The answer seems as though it’s probably ‘no’.
But. How can we verify this? Such ‘disabled’ individuals often lack the presentational requirements for such ideas. Even if such an individual can get ahold of a keyboard, can the notion be successfully worded with an understanding of other people’s context that’s rich enough to create a bridge over which the new idea can be injected into our context? If someone tells you the answer to all your problems, but does so in Japanese, and you don’t know Japanese, how useful are those ‘answers’? Furthermore, imagine that instead of Japanese, it’s a language that no one else knows and no one has ever heard of.
The possibility of our understanding expanding beyond its own context remains cloistered within it’s own context.
So we arrive at a different question: how does the context of a particular level of understanding expand in order to achieve a new level of understanding in a new context?
The process of learning does seem to be demarcated with swift and dramatic jumps in our level of understanding. We squint and scratch our heads, confused with a new concept that is beyond what we currently know, and then like seeming magic, after enough head banging, boom, suddenly it seems to make sense. We test that understanding, we get a predictable answer, and it’s verified: we understand on a new level.
The transmission of understanding between people clearly has requirements. One of the most obvious requirements is language. It’s always an adorable sight when people who have utterly no knowledge of each other’s language are trying to help and get help, as with, asking for directions in a foreign country. The game becomes an unpracticed exercise in charades.
Of course, language isn’t necessarily a requirement. It’s not difficult for someone who doesn’t speak your language to teach you a specific dance. There the requirement is vision, and one of movement, and the amount of information that is ricocheted back and forth by simple eye contact and head nodding can be quite amazing. It’s like a game of Marco Polo but administered through ‘yeses’ and ‘noes’: encouragement and discouragement - perhaps the most fundamental form of evolution.
Now let’s apply these musings to conversation:
How does someone achieve the ability to understand what you are saying?
Does the success of your message depend more on your ability to articulate your idea or your understanding of the listener’s perspective?
Do we speak in a way that builds bridges between our own perspective and the perspective of another? Or do we speak in a way that merely reinforces our own context?

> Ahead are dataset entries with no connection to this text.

ordered PbZr₀.₅Hf₀.₂₅Ti₀.₂₅O₃ (Amm2) / SCAN (remark: doubtful) / hole mass (harmonic mean over directions) 0.562 m_e
HfGeSi₄N₈ (I-4) / r2SCAN (remark: doubtful) / hole mass (harmonic mean over directions) 2.249 m_e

A neutral Se vacancy (site 1 of 4) in NbW3S4Se4 (space group Pm) (24-atom cell) was studied in LDA (remark: doubtful), where its N(E) within ~0.4 eV of EF equals 0.285 states/eV per atom.
Within PBEsol, a neutral silicon vacancy (site 4 of 4) in HfTi3Si4 (space group Pm, #6) (supercell size: 32 atoms) is found to have a N(E) within ~0.4 eV of EF of 0.517 states/eV per atom.
Within LAK, Ta3Zr2NbSn2 (space group Pm, #6) is found to have a N(E) within ~0.4 eV of EF of 1.039 states/eV per atom.
Within PBEsol, RuCoNi2Si8 (space group R-3m, #166) is found to have a N(E) within ~0.4 eV of EF of 0.280 states/eV per atom.
Within PBE, a neutral niobium vacancy in SrBaNb2O6 (space group Fm-3m, #225) (supercell size: 30 atoms) is found to have a N(E) within ~0.4 eV of EF of 0.072 states/eV per atom.
Within r2SCAN, a zinc-on-platinum substitution (site 1 of 3) in tetragonal Pt3Al (space group P4/mbm, #127) (8.33% Zn doping) is found to have a N(E) within ~0.4 eV of EF of 0.353 states/eV per atom.
Within PBE, hafnium on a lattice site in alpha-Zr (space group P6_3/mmc, #194) (6.25% Hf doping) is found to have a N(E) within ~0.4 eV of EF of 1.112 states/eV per atom.
fluorite-type Al2Cu (space group Fm-3m) was studied in LDA, where its N(E) within ~0.4 eV of EF equals 0.274 states/eV per atom.
A boron-on-nitrogen substitution (next to 4 Nb and 2 Ta) in TaNbN2 (space group Imm2, #44) (25% B doping) was studied in PBE, where its N(E) within ~0.4 eV of EF equals 0.556 states/eV per atom.
Within r2SCAN+SOC, LaIr3Ge2 (space group P6/mmm, #191) is found to have a N(E) within ~0.4 eV of EF of 0.324 states/eV per atom.
Within PBEsol, a gallium-on-silicon substitution (9-fold site) in HfReSi (space group P-62m, #189) (11.1% Ga doping) is found to have a N(E) within ~0.4 eV of EF of 0.369 states/eV per atom.
Within LDA, a neutral molybdenum vacancy in PtMoSe3Te (space group P3m1, #156) (supercell size: 24 atoms) is found to have a N(E) within ~0.4 eV of EF of 0.721 states/eV per atom.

A useful concept at this point is the echo-chamber. Most of us just talk and talk as though a thorough description of our perspective is somehow going to invade and conquer the opinions and ideas of other perspectives. But our context often just becomes self-reinforcing when it doesn’t have access to other contexts. Access to those other contexts is also key to convincing someone to see something from a different point of view.
If you want to give someone a new perspective, wouldn’t it be helpful to understand what their current perspective is?
Would we not be better equipped to get someone to see something differently if we first asked some questions to get an understanding of what’s going on in their mind?
We might even get lucky. If our ability to form questions is well practiced, we might be able to form questions that simultaneously achieve two ends: We become acquainted with the mind of the other person, and their consideration of our question also casts a new light on their own understanding.
The presentational requirements for ideas, perspectives, opinions, are quite substantial. And with much of human dialogue, we are simply steamrolling these requirements in a vain attempt to convince by brute force.
Unfortunately, this strategy often just backfires. By ignoring the presentational requirements, we build echo chambers, we weld doors of perspective shut, we lower the blinds, and we become ignorant to the art of building bridges.